* WHAT TO DO
Your response should consist of every line below, reproduced without alteration.

* PROVIDED MATERIAL

# # # # #

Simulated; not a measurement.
{"formula": "Ba3Sr2In2", "space_group": "R-3m", "property": "phonon-limited electrical resistivity", "method": {"name": "An attempt at harmonic phonons and their coupling to each spin's electrons by linear response in PBEsol, without spin–orbit coupling", "program": "dft", "known_error": "It leaves out magnons and disorder of the spins, and in our tests it gave 0.24 to 0.79 times the measured resistivities of seven magnets that are ordered at 300 K, and Fe's current a polarisation of 21%, against 77% measured in a film (arXiv:2412.20531)."}, "notes": ["It's in PBEsol since we don't run r²SCAN's linear response on magnets."], "caution": "The crystal's structure or ground state is in some doubt; see the notes after the results.", "values": {"resistivity_300K_microohm_cm": null}, "structure": {"cell": {"a": 5.956, "c": 29.505}, "sites": [["Ba", "3a", 0, 0, 0], ["Ba", "6c", 0, 0, 0.1365], ["Sr", "6c", 0, 0, 0.3913], ["In", "6c", 0, 0, 0.2615]], "relaxed_in": "r²SCAN", "starting_structure": "a calculated one from the Alexandria database"}, "ground_state": {"method": "r²SCAN", "program": "dft", "energy_above_hull_meV_per_atom": 28, "magnetic_order": "ferromagnetic"}, "notes_on_the_results": {"notes": ["No value is given. PBEsol loses its moments, so the response would be of another state than the ground state's. Either state may be the real one.", "The remaining notes are on the crystal's structure and ground state.", "DFT often gives a metal weak moments that the real one lacks, so this one's may not be real."]}, "run_times": {"this_property": ["PBEsol single point (7 atoms, 32 k-points, spin-polarised): 8 s on 4 vCPUs (Intel Xeon).", "PBEsol relaxation (7 atoms, 196 k-points, 7 steps): 22 s on 4 vCPUs (Intel Xeon).", "PBEsol relaxation, 2 runs (7 atoms, 392 k-points): 10 s (5 steps) and 27 s (spin-polarised, 3 steps) on 16 vCPUs (Intel Xeon).", "Together these used 12 vCPU-minutes."]}}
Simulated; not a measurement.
{"formula": "KAcPdO3", "space_group": "C2/m", "property": "spin–orbit splittings at the band edges", "method": {"name": "r²SCAN with spin–orbit coupling", "program": "dft", "known_error": "In our tests on 11 semiconductors with no atom heavier than tellurium, r²SCAN's split-off energies were typically 5% under the measured ones (in Carrier and Wei, arXiv:cond-mat/0403409), while its gaps are usually too narrow, and its spin splittings have had only one test against measurement (Sakano et al., arXiv:1205.3005)."}, "notes": ["The bands, and so the gap, were made self-consistent with spin–orbit coupling, with no atom moved.", "The crystal has an inversion, which with time reversal keeps every level twofold, so no band's spins are split.", "Coordinates of k are in the reciprocal axes of the conventional cell."], "caution": "The crystal's structure or ground state is in some doubt; see the notes after the results.", "values": {"r²SCAN_gap_without_the_coupling_eV": 0.54, "r²SCAN_gap_with_the_coupling_eV": 0.55, "valence_top_at": "near k = (0, 0.48, 0)", "conduction_bottom_at": "zone-boundary point k = (1, 0, 0)", "valence_spin_splitting_meV": 0, "valence_spin_splitting_coefficient_α_eV_Å": 0, "conduction_spin_splitting_meV": 0, "conduction_spin_splitting_coefficient_α_eV_Å": 0}, "structure": {"cell": {"a": 13.8, "b": 4.041, "c": 7.56, "beta": 106.54}, "sites": [["K", "4i", 0.1392, 0, 0.0664], ["Pd", "4i", 0.494, 0, 0.7332], ["Ac", "4i", 0.1507, 0, 0.5898], ["O", "4i", 0.0065, 0, 0.2976], ["O", "4i", 0.3375, 0, 0.6395], ["O", "4i", 0.3511, 0, 0.2023]], "relaxed_in": "r²SCAN", "starting_structure": "a calculated one from the Alexandria database"}, "ground_state": {"method": "r²SCAN", "program": "dft", "energy_above_hull_meV_per_atom": 0, "magnetic_order": "none"}, "notes_on_the_results": {"notes": ["Without the coupling, neither edge is a threefold level that lies clear of the other bands, so no split-off energy is given.", "The remaining notes are on the crystal's structure and ground state.", "In our tests on compounds of Rh, Ir, Pd, Pt or Au with oxygen or a halogen, so narrow a gap in r²SCAN was typically 45 to 65% narrower than HSE06's, which may itself be too wide."]}, "run_times": {"this_property": ["r²SCAN+SOC single point with band energies (12 atoms, 80 k-points, with a search for the band edges over many further k-points): 9.1 min on 16 vCPUs (Intel Xeon)."]}}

# # # # #

* TASK SOLUTION
Simulated; not a measurement.
{"formula": "Ba3Sr2In2", "space_group": "R-3m", "property": "phonon-limited electrical resistivity", "method": {"name": "An attempt at harmonic phonons and their coupling to each spin's electrons by linear response in PBEsol, without spin–orbit coupling", "program": "dft", "known_error": "It leaves out magnons and disorder of the spins, and in our tests it gave 0.24 to 0.79 times the measured resistivities of seven magnets that are ordered at 300 K, and Fe's current a polarisation of 21%, against 77% measured in a film (arXiv:2412.20531)."}, "notes": ["It's in PBEsol since we don't run r²SCAN's linear response on magnets."], "caution": "The crystal's structure or ground state is in some doubt; see the notes after the results.", "values": {"resistivity_300K_microohm_cm": null}, "structure": {"cell": {"a": 5.956, "c": 29.505}, "sites": [["Ba", "3a", 0, 0, 0], ["Ba", "6c", 0, 0, 0.1365], ["Sr", "6c", 0, 0, 0.3913], ["In", "6c", 0, 0, 0.2615]], "relaxed_in": "r²SCAN", "starting_structure": "a calculated one from the Alexandria database"}, "ground_state": {"method": "r²SCAN", "program": "dft", "energy_above_hull_meV_per_atom": 28, "magnetic_order": "ferromagnetic"}, "notes_on_the_results": {"notes": ["No value is given. PBEsol loses its moments, so the response would be of another state than the ground state's. Either state may be the real one.", "The remaining notes are on the crystal's structure and ground state.", "DFT often gives a metal weak moments that the real one lacks, so this one's may not be real."]}, "run_times": {"this_property": ["PBEsol single point (7 atoms, 32 k-points, spin-polarised): 8 s on 4 vCPUs (Intel Xeon).", "PBEsol relaxation (7 atoms, 196 k-points, 7 steps): 22 s on 4 vCPUs (Intel Xeon).", "PBEsol relaxation, 2 runs (7 atoms, 392 k-points): 10 s (5 steps) and 27 s (spin-polarised, 3 steps) on 16 vCPUs (Intel Xeon).", "Together these used 12 vCPU-minutes."]}}
Simulated; not a measurement.
{"formula": "KAcPdO3", "space_group": "C2/m", "property": "spin–orbit splittings at the band edges", "method": {"name": "r²SCAN with spin–orbit coupling", "program": "dft", "known_error": "In our tests on 11 semiconductors with no atom heavier than tellurium, r²SCAN's split-off energies were typically 5% under the measured ones (in Carrier and Wei, arXiv:cond-mat/0403409), while its gaps are usually too narrow, and its spin splittings have had only one test against measurement (Sakano et al., arXiv:1205.3005)."}, "notes": ["The bands, and so the gap, were made self-consistent with spin–orbit coupling, with no atom moved.", "The crystal has an inversion, which with time reversal keeps every level twofold, so no band's spins are split.", "Coordinates of k are in the reciprocal axes of the conventional cell."], "caution": "The crystal's structure or ground state is in some doubt; see the notes after the results.", "values": {"r²SCAN_gap_without_the_coupling_eV": 0.54, "r²SCAN_gap_with_the_coupling_eV": 0.55, "valence_top_at": "near k = (0, 0.48, 0)", "conduction_bottom_at": "zone-boundary point k = (1, 0, 0)", "valence_spin_splitting_meV": 0, "valence_spin_splitting_coefficient_α_eV_Å": 0, "conduction_spin_splitting_meV": 0, "conduction_spin_splitting_coefficient_α_eV_Å": 0}, "structure": {"cell": {"a": 13.8, "b": 4.041, "c": 7.56, "beta": 106.54}, "sites": [["K", "4i", 0.1392, 0, 0.0664], ["Pd", "4i", 0.494, 0, 0.7332], ["Ac", "4i", 0.1507, 0, 0.5898], ["O", "4i", 0.0065, 0, 0.2976], ["O", "4i", 0.3375, 0, 0.6395], ["O", "4i", 0.3511, 0, 0.2023]], "relaxed_in": "r²SCAN", "starting_structure": "a calculated one from the Alexandria database"}, "ground_state": {"method": "r²SCAN", "program": "dft", "energy_above_hull_meV_per_atom": 0, "magnetic_order": "none"}, "notes_on_the_results": {"notes": ["Without the coupling, neither edge is a threefold level that lies clear of the other bands, so no split-off energy is given.", "The remaining notes are on the crystal's structure and ground state.", "In our tests on compounds of Rh, Ir, Pd, Pt or Au with oxygen or a halogen, so narrow a gap in r²SCAN was typically 45 to 65% narrower than HSE06's, which may itself be too wide."]}, "run_times": {"this_property": ["r²SCAN+SOC single point with band energies (12 atoms, 80 k-points, with a search for the band edges over many further k-points): 9.1 min on 16 vCPUs (Intel Xeon)."]}}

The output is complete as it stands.